Monday, Dec. 28, 1936
Scarlet Simpson
A scarlet evening gown, high-necked in front, sleeveless and backless was completed by the Paris House of Worth last week to the exact measurements of Mrs. Simpson, rushed to Madame Tussaud's waxworks, London. There dextrous British Mr. John Theodore Tussaud, great-grandson of the original French Madame, was personally finishing up a wax head of Mrs. Simpson while four trusty Tussaud modelers made the rest of her.
Next morning Londoners queued up early to gaze at waxed Mrs. Simpson who was placed in the niche occupied previously by George V. Her brilliantly blue glass eyes were fixed on the waxwork of the Archbishop of Canterbury, and at some distance the figure of King Edward VIII also faced Canterbury.
"Why don't you put them side by side, the King and Mrs. Simpson?" asked a disappointed client of motherly mien.
Replied one of the uniformed guards severely, "We cannot do that until they have been married, Madame."
Meanwhile the real Mrs. Simpson in Cannes continued to receive sackfuls of most vile letters from England, suddenly began to get from the U. S. for the first time sackfuls of friendly letters. Apparently these were written by people who listened to the abdication broadcast of the Duke of Windsor, a broadcast so moving that last week the official B. B. C. in London for the first time refused to let His Master's Voice Ltd. make and sell in England phonograph records of a royal broadcast.* It would be a travesty of British facts not to say roundly that there was "the heaviest possible British censorship emanating from official quarters" last week. Actually this never ceased. Before, during and since the crisis, no London newspaper has seen fit to print anything seriously embarrassing to His Majesty's Government. By printing the clowning jibes of G. B. Shaw and the earnest expostulations of H. G. Wells an appearance of non-censorship was being maintained at latest reports. This enhanced the effectiveness of a general "smothering campaign" which was an excellent thing in some respects. If the Duke & Mrs. Simpson can be minimized, belittled and extinguished from English minds, the Duke and his problematical Duchess can soon come back to England and live more or less happily ever after. In preparing the docile minds of English newspaper readers for this, London's Sunday Referee printed very quietly indeed that "soon after the Coronation" next May the Duke will have returned to reside in Fort Belvedere, bringing with him "his wife." As though it were the most natural thing in the world, the Sunday Referee mentioned in passing that the Duke told his servants before leaving England that they could have their jobs back in less than a year. "For a part of every year," firmly insisted the Sunday Referee, "he hopes to lead the homely life of an English country gentleman at Belvedere."
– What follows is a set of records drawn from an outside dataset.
Crystal & Space group & Case & Functional & Remark & Result & observed \\
\hline
NaAg2AlF6 & Fm-3m & - & MS0 & - & energy of formation -2.39 eV per atom & - \\
MgMnAu3Sn & R3m & - & r²SCAN & not the ground state & density 11.21 g/cm³; mean distance to the nearest neighbour 2.856 Å; lattice constant a 5.517 Å; lattice constant c 13.30 Å; mean distance from Mn to its 6 nearest neighbours 2.730 Å; mean distance from Au to its 6 nearest neighbours 2.749 Å & - \\
Pb3Sn2Se4Te & R3m & +2.25% shear deformation between [0001] and [1-100] & HSE & - & calculated band gap 0.47 eV & - \\
CsCl-type VRu & - & [111] axis strained uniaxially by +4.5% & PET-OMAD-S (machine-learned potential) & - & energy relative to the unstrained cell 19.29 meV/atom; uniaxial stress, positive in tension 10.23 GPa & - \\
omeiite (OsAs2) & Pnnm & - & GGA-PBEsol & - & volume 16.8 Å³ per atom & volume 16.82 Å³/atom (diffraction) \\
S & C2221 & (001) biaxial strain, ε = -1.5% & DD-RSH-CAM & - & calculated band gap 3.38 eV & unstrained S (orthorhombic, Fddd): band gap 2.6 eV \\
TiCoCuGa & F-43m & at p = 4 GPa & r²SCAN & - & density of states within about 0.2 eV of the Fermi level 0.864 states/eV per atom; mean Fermi velocity 2.552 10⁵ m/s & - \\
BaCd2 & Fd-3m & at the lattice parameters of BaIn2 & PBEsol+D3(BJ) & - & density of states within about 0.2 eV of the Fermi level 0.962 states/eV per atom & - \\
vulcanite CuTe & Pmmn & (001) biaxial strain, ε = +4.5% & optPBE-vdW & - & lowest optical phonon at the zone centre (negative if imaginary) 64.81 cm⁻¹ & - \\
Zn2SnSiN4 & I-4 & (001) biaxial strain, ε = +2% & HSE & - & calculated band gap 2.66 eV & - \\
rhombohedral LaAlO3 & R-3c & - & r²SCAN & - & mean lattice thermal conductivity at 300 K 10.31 W/(m K); lattice thermal conductivity across the c axis at 300 K 9.632 W/(m K); lattice thermal conductivity along the c axis at 300 K 11.66 W/(m K); mean lattice thermal conductivity at 300 K with a single isotope of each element 10.32 W/(m K) & thermal conductivity 9 W/(m K) (295 K), thermal conductivity 32 W/(m K) (single crystal, substrate at superconducting YBCO bolometer operating temperature) \\
CaMn2As2 & P-3m1 & - & GGA-PBEsol & not the ground state & energy of formation -0.46 eV per atom & - \\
Calculated properties

| Crystal | Symmetry | Theory | E_f [eV/atom] |
|---|---|---|---|
| Sr₂FeCrO₆ | P1 | r2SCAN+U | -2.4 |
| La₁₂Co₆Sn | Im3̄ | r2SCAN | -0.1 |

In these circumstances neither Mrs. Simpson's having begun to go to select little bridge parties in Cannes last week, nor the Duke of Windsor's convalescence from his abdication jitters in the hands of Austrian doctors seemed exactly news (see p. 31). In a formal statement, which badgered Mrs. Simpson released at Cannes, it was stated that "no rift of any sort" had come between herself and the Duke of Windsor. In the Austrian Castle whose chatelaine is beauteous Baroness Rothschild, the Duke several times each day last week telephoned Mrs. Simpson.
He sent her photographs and plans of residences he might rent. It was also definite that His Royal Highness made a number of calls to England and expressed regret to certain loyal Gentlemen of the Palace and others to whom in his agitated state of mind he used harsh words during the crisis. It was not a matter of apology or forgiveness, but of right royal regret.
* Once again British censorship was defeated, even before His Master's Voice Ltd. were squelched. Within a few hours after the broadcast, Manhattan's mammoth Macy's department store was selling excellent records at $1 each, shipping them on request to England as forbidden fruit.